# DOCUMENT EXTRACT:
This is the mail archive of the
newlib@sourceware.org
mailing list for the newlib project.
Re: [PATCH] more problems with newlib/libc/machine/m68k/memcpy.S
- From: Maxim Kuvyrkov <maxim at codesourcery dot com>
- To: Josef Wolf <jw at raven dot inka dot de>, newlib at sourceware dot org
- Date: Wed, 10 Feb 2010 17:47:04 +0300
- Subject: Re: [PATCH] more problems with newlib/libc/machine/m68k/memcpy.S
- References: <20100209141511.GL12505@raven.wolf.lan>
On 2/9/10 5:15 PM, Josef Wolf wrote:
Hello folks,
I have done a closer look at newlib/libc/machine/m68k/memcpy.S and I think
there are a couple of problems with this code:
1. When the destination pointer is mis-aligned, up to three bytes are copied
before getting into the optimized main loop. But d1, which contains the
number of bytes to copy, is never adjusted to account for this fact. As a
consequence, up to 3 byte too much can be copied by memcpy().
When destination is mis-aligned, D1 is properly adjusted here:
and.l #3,d0 | look for the lower two only
beq 2f | is aligned?
sub.l d0,d1
Or am I missing something?
2. When MISALIGNED_OK==0, no attempt is made to get the pointers to aligned
positions. This results in much slower code than the old code for such
CPUs. IMHO, the cause of the problem reported in the thread starting with
http://sourceware.org/ml/newlib/2009/msg01079.html was mis-interpreted.

# WHAT YOU HAVE TO DO:
In one to three sentences, explain why, according to point 1 of the newlib message about memcpy.S above, memcpy() can copy up to 3 bytes too much.

# INPUT DATA:
DFT results

Compound, Space group, Method, Remark, ΔHf [eV/atom]
cesium magnesium silver sulfide CsMgAgS₂, "Cmme, #67", PBEsol, -, -1.04
tantalum titanium carbide Ta₅Ti₃C₈, "R3m, #160", PBEsol, -, -0.80
ordered Hg₀.₅Zn₀.₅Se₀.₅Te₀.₅, "Pmn2₁, #31", WC, doubtful: it includes the strain energy of another functional's geometry, -0.35
ordered Ba₀.₅Ca₀.₅CuSi, "P3̄m1, #164", r2SCAN, -, -0.36
strontium palladium silicide SrPd₂Si₂, "I4/mmm, #139", SevenNet-l3i5 (machine-learned potential), -, -0.75
ordered Pb₂SnSTe₀.₅Se₁.₅, "Amm2, #38", HSE06, -, -0.45
ordered Ba₂InTe₁.₅Se₂.₅, "P1, #1", r2SCAN, -, -1.50
ordered WSTe₀.₅Se₀.₅, "Imm2, #44", MS-PBEl, doubtful: it includes the strain energy of another functional's geometry, -0.45
intermetallic Fe₃Pt₂Ni, "P4/mmm, #123", PET-OMat-S (machine-learned potential), -, -0.15
schreibersite (Fe₂NiP), -, PET-OMat-S (machine-learned potential), -, -0.39
molybdenum chromium carbide Mo₂Cr₃C₂, "C2/m, #12", r2SCAN+rVV10, -, 0.00
scandium tungsten antimonide Sc₆WSb₂, "P6̄2m, #189", mBEEF, doubtful: it includes the strain energy of another functional's geometry, -0.53
BiS₂Sb₅Se₄Te₃, "P1, #1", r2SCAN-L, doubtful: it includes the strain energy of another functional's geometry, -0.19
silver copper manganese selenide AgCu₂MnSe₄, "I4̄2m, #121", LDA, doubtful: it includes the strain energy of another functional's geometry, -0.15
Al₅AsGaN₂P₃, "Cm, #8", r2SCAN, -, -0.71
scandium silver telluride Sc₆AgTe₂, "P6̄2m, #189", r2SCAN+rVV10, -, -0.70
intermetallic Cu₅Zn₆, "Immm, #71", PET-OMAD-S (machine-learned potential), -, -0.08
K₂S₂Se₂SrZn₂, "Cm, #8", r2SCAN, -, -1.41
Zr4Ta2Si4C, C2/m, BEEF-vdW, -, -0.41
Fe4Pt4Ni, I4/mmm, HSE06, doubtful: it includes the strain energy of another functional's geometry, -0.36
zirconium platinum silicide Zr₂Pt₃Si₄, "Cmce, #64", r2SCAN, -, -0.90
Hg2Zn2S3Se, Cm, r2SCAN, -, -0.57
palladium platinum selenide Pd₃PtSe₈, "R3̄, #148", PBEsol, -, -0.29
intermetallic V₄Mo₂MnFe, "Pmm2, #25", r2SCAN+rVV10, -, -0.07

# EXERCISE RESULT:
According to point 1, up to three bytes are copied before the optimized main loop is entered when the destination pointer is mis-aligned. However, d1, which contains the number of bytes to copy, is never adjusted to account for this, so up to 3 bytes too much can be copied.